Gigaom brings you our unique analysis and commentary on the present and future of AI.
I'm spending some AI Minutes talking about common sense, how it is that humans know not to walk off the edge of a cliff. But that's hard to program a computer why that's bad. Let me talk about the Sally Ann test. It's something that you show children--you show them two dolls, Sally and Ann. And Ann has a basket and in the basket there's a marble. Both dolls, quote, "see" the marble put in Ann's basket. Then Sally leaves and goes for a walk. Sally is taken out of the room, and the child sees you take the marble out of Ann's basket and put it some other place. Then the Sally doll is brought back in, and the child is asked, "Where does Sally think the marble is?"

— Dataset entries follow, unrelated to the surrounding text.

{"compound": "Fe0.72P0.28 metallic glass", "method": "ML-r2SCAN", "remark": "a learned potential made the glass", "ΔEf [eV/atom]": -0.18}
{"compound": "C7H3AgN2O6", "space_group": "P21/c", "method": "ML-r2SCAN+rVV10", "shear modulus G [GPa]": 8.7}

Estimates, from a fitted model

# ML-estimated Debye temperature [K]; ML-estimated Young's modulus [gigapascals]; ML-estimated melting temperature [K]
Fe<sub>3.71</sub>Ga<sub>0.29</sub> | 430, 200, 1516
ErAuCd | 201, 90, 1471
HfNi<sub>2</sub>Bi | 214, 120, 1575
K<sub>2</sub>Sb<sub>4</sub>N<sub>2</sub>Cl<sub>2</sub>O<sub>11</sub> | 257, 50, 973
AgMo<sub>6</sub>Se<sub>6</sub> | 192, 49, 1262
HfFe<sub>2</sub>Sn<sub>2</sub> (space group Pbcm) | 302, 150, 1474
GaGdLa | 198, 65, 1364
Ti<sub>0.9</sub>Ga<sub>0.1</sub> | 406, 130, 1649
AuPt2Mg2 | 253, 140, 1567
LaFeP<sub>0.95</sub>V<sub>0.05</sub>O | 363, 130, 1837
AgSe3 | 164, 32, 628
PtSb0.73Sn1.27 | 235, 130, 1212
EuRh2Ge2 (space group I4/mmm) | 253, 130, 1649
K2CdNi2O8·2H2O | 331, 52, 787
LaGeIr | 207, 77, 1828
Ge<sub>4</sub>RuH<sub>6</sub> | 293, 57, 568
ZrMnTa | 295, 160, 1953
Co0.94Fe1.06CrGa | 418, 200, 1426
TiAl<sub>5</sub>Rh | 513, 200, 1636
LuGeAs | 273, 120, 1588
EuNiAsO | 245, 90, 1520
NbGe | 417, 230, 1976
Li<sub>6</sub>AlSb<sub>3</sub> | 300, 52, 1170
BeZn<sub>2</sub>As<sub>0.6</sub>P<sub>1.4</sub> | 393, 120, 1436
formula & symmetry & method & highest spin moment in any atom-centred sphere [Bohr magnetons] \\
\hline
K2NaCrCl6 & Fm-3m & ML-r²SCAN+U+rVV10 & 2.71 \\
CrRh4Ga3 & R-3m & ML-DFT-r2SCAN & 3.10 \\
NiRh5Al & P4/mmm & ML-DFT-r2SCAN & 0.92 \\
Ca2MnZn3Ge4 & P-4m2 & ML-DFT-r2SCAN & 3.89 \\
Output of a DFT surrogate for possibly hypothetical materials

Within ML-DFT (r2SCAN), GaMoAs2 (#164) is found to have an intensity reflection coefficient at 450 nm of 46.0 %. BaSrAl (#216) was studied in ML-r²SCAN+rVV10, where its intensity reflection coefficient at 450 nm equals 43.1 %. Within ML-DFT (r2SCAN), Sc2RhSi2 (#12) is found to have an intensity reflection coefficient at 450 nm of 45.8 %. La2Pt4Al3Ge (#13) was studied in ML-DFT (r2SCAN), where its intensity reflection coefficient at 450 nm equals 44.2 %. Within ML-DFT (r2SCAN), Pd8AuBi2 (C2/m) is found to have an intensity reflection coefficient at 450 nm of 55.3 %. Within ML-DFT (r2SCAN), LaMnAlGaCo2Si4 (P1) is found to have an intensity reflection coefficient at 450 nm of 47.7 %. Ti10Nb15Si2B3Ru20 (#71) was studied in ML-DFT (r2SCAN), where its intensity reflection coefficient at 450 nm equals 58.3 %. Within ML-DFT (r2SCAN), Y2TiSi6As2W8 (P-3m1) is found to have an intensity reflection coefficient at 450 nm of 48.3 %. Within ML-DFT (r2SCAN), MgPdCu (#74) is found to have an intensity reflection coefficient at 450 nm of 60.1 %. Nb2In4CoSi4Rh4 (#156) was studied in ML-DFT (r2SCAN), where its intensity reflection coefficient at 450 nm equals 48.3 %. Within ML-DFT (r2SCAN), YHfFe3Si2 (#8) is found to have an intensity reflection coefficient at 450 nm of 48.4 %. ScSr2Nb6 (#191) was studied in ML-DFT (r2SCAN), where its intensity reflection coefficient at 450 nm equals 53.1 %. Within ML-DFT (r2SCAN), Ba2Pd4CuGa3 (P-4m2) is found to have an intensity reflection coefficient at 450 nm of 45.6 %. Within ML-DFT (r2SCAN), Hf8Si (I4/mmm) is found to have an intensity reflection coefficient at 450 nm of 50.6 %. Within ML-DFT (r2SCAN), PrY2 (Fd-3m) is found to have an intensity reflection coefficient at 450 nm of 57.8 %. Y2Pt3Fe4Ge (#115) was studied in ML-DFT (r2SCAN), where its intensity reflection coefficient at 450 nm equals 49.3 %. HfN5Mo6 (#71) was studied in ML-DFT (r2SCAN), where its intensity reflection coefficient at 450 nm equals 52.4 %. Ba2Rh4Sn3Bi (P-4m2) was studied in ML-DFT (r2SCAN), where its intensity reflection coefficient at 450 nm equals 42.3 %. LaRhCrSi2 (#119) was studied in ML-DFT (r2SCAN), where its intensity reflection coefficient at 450 nm equals 45.9 %. ScZr6Ti2 (#191) was studied in ML-DFT (r2SCAN), where its intensity reflection coefficient at 450 nm equals 56.8 %. Within ML-DFT (r2SCAN), Mn8As4Se2SO (#63) is found to have an intensity reflection coefficient at 450 nm of 39.6 %. Sr2ZnPtBi4 (#38) was studied in ML-r²SCAN+rVV10, where its intensity reflection coefficient at 450 nm equals 46.7 %. TaCu3 (#123) was studied in ML-DFT (r2SCAN), where its intensity reflection coefficient at 450 nm equals 47.4 %. Within ML-DFT (r2SCAN), Ba2Al3Cu3AgPd3 (#44) is found to have an intensity reflection coefficient at 450 nm of 49.9 %. LuAmAs2 (#225) was studied in ML-r²SCAN+rVV10, where its intensity reflection coefficient at 450 nm equals 32.1 %. Within ML-DFT (r2SCAN), Y3SbP2 (#139) is found to have an intensity reflection coefficient at 450 nm of 35.5 %. SrCoNb2Ge2 (#99) was studied in ML-DFT (r2SCAN), where its intensity reflection coefficient at 450 nm equals 47.9 %. Within ML-DFT (r2SCAN), SrYMg4 (#216) is found to have an intensity reflection coefficient at 450 nm of 49.4 %. Within ML-DFT (r2SCAN), RhV2S4 (#194) is found to have an intensity reflection coefficient at 450 nm of 41.5 %. V5Au4Ir (#123) was studied in ML-DFT (r2SCAN), where its intensity reflection coefficient at 450 nm equals 56.4 %. Mn2Rh3Bi (P4/nmm) was studied in ML-DFT (r2SCAN), where its intensity reflection coefficient at 450 nm equals 49.8 %. Within ML-DFT (r2SCAN), SrAlGa5 (#123) is found to have an intensity reflection coefficient at 450 nm of 73.4 %.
Estimates, from a fitted model

compound | ML-estimated formation enthalpy [eV atom⁻¹]
lanthanum digermanide: -0.71
BN0.99S0.01: -1.34
Y3Ag2Sn9 intermetallic: -0.46
Sc2PdO4: -2.95
silver titanium oxide (Ag4TiO4): -1.18
PO2: -2.17
H6Au: 0.30
cadmium silicide (Cd5Si3): 0.06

Output of a DFT surrogate for known or invented materials:

[ML-r2SCAN+rVV10 with HSE06 band edges] Ti3Al (0001)/cubic CuI (110) interface (remark: this method failed a lab check): electron barrier = 1.1 eV
[ML-r2SCAN+rVV10 with HSE06 band edges] TaN (10-10) (P-6m2)/AuBr (001) interface (remark: this method failed a lab check): electron barrier = 2.1 eV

trigonal Gd2PH2Br in P-3m1, trigonal
functional: ML-r2SCAN
basal-plane hole effective mass: 0.302 m_e

YInAg2Te4 in Pnma
functional: ML-r2SCAN+rVV10 shifted to the HSE06 gap
direct absorption coefficient at 589 nm: 8.0 per μm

Well, an adult human has no problem answering that question--Sally still thinks it's in the basket that Ann has. But we know that it isn't, that it's some place else. We can maintain both of those perspectives. It turns out that children under the age of four have a hard time passing the test and children over four pass it easily. Why is that important? It could be a key aspect of consciousness. This doesn't explain why it is that we're conscious or how consciousness comes about, but it could be that a benefit of consciousness is that you are able to see yourself, and put yourself in someone else's shoes and see that they see the world in some way that's different.
You can imagine how useful that would be. I don't see anything behind the rock, but Og over there, standing beside the rock, can see something different so I should ask Og. You can see how that would be some kind of an advantage to people. It also might be a real key constituent to intelligence itself. Computers can be forced to do this. You can have things like, in programmed memory, Sally's knowledge and Ann's knowledge and your knowledge and there's the marble and its location changed and so forth. You can code that, but it isn't something that seems to be natural, obviously, to machines the way it comes naturally to humans. And that ability that we acquire around the age of four may be a key part of why we’re intelligent and a key understanding we need in order to build a general intelligence.